In a statement, Uffindell said he punched a 13-year-old boy in the arm and body "multiple times" when he was a student at King's College.

"I made a big mistake," he told Morning Report.

"I was 16 and we raided the dorm of the third formers on the last night of the year and punched the victim a number of times in the arm and body and he was subsequently quite hurt from it and the school rightfully asked me to leave.

"I deeply regret, and have since, my involvement in that and the impact it had on the person."

He said the attack which saw him asked to leave King's College was the most serious incident he had been involved in.

He had not been involved in any other targeted bullying though it was a "rough and tumble" environment, he said.

"Like a lot of people I partook in a bit of that. This [attack on the 13-year-old] is the most serious by a long way," he said.

"We would tackle and punch each other around a bit but I never really went out to focus on anyone in that regard.

"It was a rough and tumble environment and I wasn't away from that and sometimes I was on the receiving end of it, it was just how it was.

"But I'm not downplaying my part at all in this event at all, it was a serious event and one I'm deeply remorseful for having been involved in."

Uffindell apologised to the victim last year, nine months before he announced his candidacy in the Tauranga by-election, but said there was no link with wanting to launch his political career.

He had made the apology before knowing there would be a by-election due to former leader Simon Bridges' resignation, he said.

"I carried this as a burden and I wanted to atone for it.

"I wanted to talk with him, I wanted to apologise and see how he felt and just see if I could work with him to get some closure on what was a significant event for both of us."

Sam Uffindell (crop)

Tauranga MP Sam Uffindell has admitted to punching a 13-year-old boy in the arm and body "multiple times" when he was a student at King's College. Photo: RNZ / Giles Dexter

National Party stands by Uffindell

National Party deputy leader Nicola Willis acknowledged the seriousness of the incident and told First Up her thoughts were with the victim.

But she said Uffindell has changed and is sincere in his regret.

"If I thought that Sam was still the same man as he was when he was a 16 year old who committed this act then I don't think there would be a place for him in Parliament, however I see that he is extremely sincere in his regret, in his genuine apology and he has been upfront about what occurred.

"I think there has to be room in Parliament for people who have made serious errors, accounted for them and who are now committed to using their position for good."

Willis said both she and leader Christopher Luxon found out about the assault just after lunchtime on Monday.

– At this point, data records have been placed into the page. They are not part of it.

Magnetic moments of Sr2Co2SnO7 (P-421m)

The starting structure is that of Ca2Al2SiO7 (P-421m), with Al replaced by Co, Si replaced by Sn, and Ca replaced by Sr.

VASP relaxed the atoms and the lattice in PBE+U, with PBE PAW potentials (O, Co, Sr_sv, Sn_d), a 520 eV cutoff, Gaussian smearing of 0.05 eV, U = 3.32 eV on Co d and 3×3×4 k-points along the computed cell's own vectors. r2SCAN was run once at that geometry, with no U, from the same starting spins. The spins are collinear and spin–orbit coupling is left out, so no moment has an orbital part. An atom's moment is the part within a sphere round it, so the atoms' moments needn't add up to the cell's. In a test, such moments on V to Ni lay typically 0.2 to 0.4 μB from measured ordered moments. In a test, a search of spin orders like the one below ended with antiparallel spins for three in four known antiferromagnets, and with parallel ones for seven in eight ferromagnets.

Computing times, on virtual CPUs of a shared server
Method | k-points | Work | Runs | Total CPU time
PBE+U (VASP) | 3×3×4 | 1 cell of 24 atoms, relaxed | 20 | 12 h
r2SCAN (VASP) | 3×3×4 | 1 cell of 24 atoms, fixed geometry | 1 | 6.3 h
A total includes any relaxation, mostly from another method's geometry, and further runs for band edges, spin states, other properties or references, whose cells and meshes can differ.

The PBE+U formation energy is against the pure elements, each relaxed by the same method but with no U on Co. It includes the fitted corrections of Wang et al. (2021) that the Materials Project uses: −0.687 eV for each O and −1.638 eV for each Co. In a test on known compounds, such values lay typically 0.05 eV per atom from measured enthalpies, and over 0.18 in one case of ten. It doesn't show whether the crystal is stable against other compounds.

The crystal is tetragonal (P-421m). Its 24-atom cell in JSON:
{"lattice_angstrom": [[8.3512, 0.0, 0.0], [0.0, 8.3512, 0.0], [0.0, 0.0, 5.4606]], "species": ["O", "O", "O", "O", "O", "O", "O", "O", "O", "O", "O", "O", "O", "O", "Co", "Co", "Co", "Co", "Sr", "Sr", "Sr", "Sr", "Sn", "Sn"], "fractional": [[0.6449, 0.1449, 0.7206], [0.4141, 0.6695, 0.2163], [0.3551, 0.8551, 0.7206], [0.3305, 0.4141, 0.7837], [0.1449, 0.3551, 0.2794], [0.6695, 0.5859, 0.7837], [0.8305, 0.0859, 0.2163], [0.5, 0.0, 0.2094], [0.0, 0.5, 0.7906], [0.1695, 0.9141, 0.2163], [0.0859, 0.1695, 0.7837], [0.8551, 0.6449, 0.2794], [0.9141, 0.8305, 0.7837], [0.5859, 0.3305, 0.2163], [0.6322, 0.1322, 0.0395], [0.3678, 0.8678, 0.0395], [0.8678, 0.6322, 0.9605], [0.1322, 0.3678, 0.9605], [0.8354, 0.3354, 0.4888], [0.1646, 0.6646, 0.4888], [0.6646, 0.8354, 0.5112], [0.3354, 0.1646, 0.5112], [0.0, 0.0, 0.0], [0.5, 0.5, 0.0]]}

Spin moments in μB, in the same order of atoms:
PBE+U: 0.34 −0.10 −0.34 −0.11 −0.34 0.11 0.11 0.00 0.00 −0.11 −0.10 0.34 0.10 0.10 2.94 −2.94 2.94 −2.94 0.00 0.00 0.00 0.00 0.00 0.00
r2SCAN: 0.38 −0.11 −0.38 −0.12 −0.38 0.12 0.12 0.00 0.00 −0.12 −0.11 0.38 0.11 0.11 2.87 −2.87 2.87 −2.87 0.00 0.00 0.00 0.00 0.00 0.00

Property | Method and value
Net spin moment of the 24-atom cell | PBE+U gives 0.00 μB, r2SCAN gives 0.00 μB
Formation energy | PBE+U gives −2.158 eV/atom
Volume | PBE+U gives 15.87 Å³ per atom

In PBE+U the state given has antiparallel spins that cancel, and a gap at the computed k-points. Its spins started with sizes of 0.6 μB on Co. The crystal was first relaxed from a start with parallel spins, and two other patterns of signs were then tried at that geometry. The lower lay 83 meV per atom of Co below the first state, so it was relaxed in its turn and is the one given. The first had parallel spins, with a net moment of 16.00 μB for this cell. An order that wasn't tried may lie lower. The relaxation kept the symmetry of the atoms and their starting spins. Any distortions of under 0.02 Å were then averaged out.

Computed properties of TiSn3Te8 (R-3m)

This crystal was built from TiSn3S8 (R-3m; itself made from SnS2 by substitution) by replacing S by Te.

How was it computed?
VASP relaxed the cell in r2SCAN, with PBE PAW potentials (Ti_sv, Sn_d, Te), a 450 eV cutoff, Gaussian smearing of 0.1 eV. That geometry also served for vdW-DF-cx (VASP). A copy was also relaxed with PBEsol (GPAW) and the machine-learned potential SevenNet-0.

Computing times, on virtual CPUs of a shared Intel Xeon server
Method | k-points | One run
r2SCAN (VASP) | 6×6×6 | not given
r2SCAN (GPAW) | 6×6×6 | 6.7 min on 8 CPUs
PBEsol (GPAW) | 6×6×6 | 2.8 min on 6 CPUs
vdW-DF-cx (VASP) | 6×6×6 | not given
LAK (VASP) | 6×6×6 | not given
HSEsol (VASP) | 3×3×3 | not given
SevenNet-0 | n/a | under 1 s on 1 CPU
One run is the wall time to compute the 12-atom cell from scratch, at fixed geometry with those k-points, plus any analysis of its bands, orbitals and charges, which differs between methods.

The density of states is a broadened average over interpolated bands, and can be 20% or more from the value at the Fermi level itself.

Where are the atoms?
data_TiSn3Te8
_symmetry_space_group_name_H-M 'R-3m'
_symmetry_Int_Tables_number 166
_cell_length_a 8.302
_cell_length_b 8.302
_cell_length_c 19.737
_cell_angle_alpha 90
_cell_angle_beta 90
_cell_angle_gamma 120
loop_
_atom_site_label
_atom_site_fract_x
_atom_site_fract_y
_atom_site_fract_z
Te1 0 0 0.2437
Te2 0.1691 0.3383 0.0908
Ti1 0 0 0.5
Sn1 0 0.5 0

What does the calculation predict?
Method | Formation energy (eV/atom) | Volume per atom (Å³) | Bulk modulus (GPa) | Density of states within 0.4 eV of E_F (states/eV per atom)
r2SCAN | −0.276 | 32.72 | n/a | 0.65
PBEsol | −0.225 | 29.92 | n/a | 0.64
SevenNet-0 | −0.330 | 33.57 | 12 | n/a
vdW-DF-cx | n/a | n/a | n/a | 0.73

It has no band gap in r2SCAN, and the states at the Fermi level are mainly Te p.

What is known of its stability?
At 0 K, SevenNet-0 finds no imaginary vibration at the zone centre.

The party has confirmed the incident was raised during the candidate selection process, saying it reflects a "serious error of judgement" by a then-teenager.

The panel was made up of local and nation party members, Willis said.

It decided he shouldn't be precluded as he had accounted for the actions, was 16 at the time and a different person now, and was apologetic, she said.

"That's a party matter, that's their judgement and where I stand on this today is that I have advised Sam that what he should do now is be completely upfront with New Zealanders about this because ultimately it is the people of New Zealand and the people of Tauranga who will be the judges on this."

"I'm conscious here that we are talking about very serious behaviour by a 16-year-old and as a teenager, many of us would have made serious mistakes."

The idea of her 12-year-old son "being subjected to bullying of this nature is deeply upsetting", she said.

There was an opportunity for everyone in Parliament to ensure they use their positions to "say no to this kind of thing" and to be leaders who condemn it.

"I fully expect that Sam will join me in that condemnation."

The party wouldn't be distracted by these issues, she said.

Asked by RNZ if he will be staying on as an MP, Uffindell said he would be having talks today in Wellington about his future.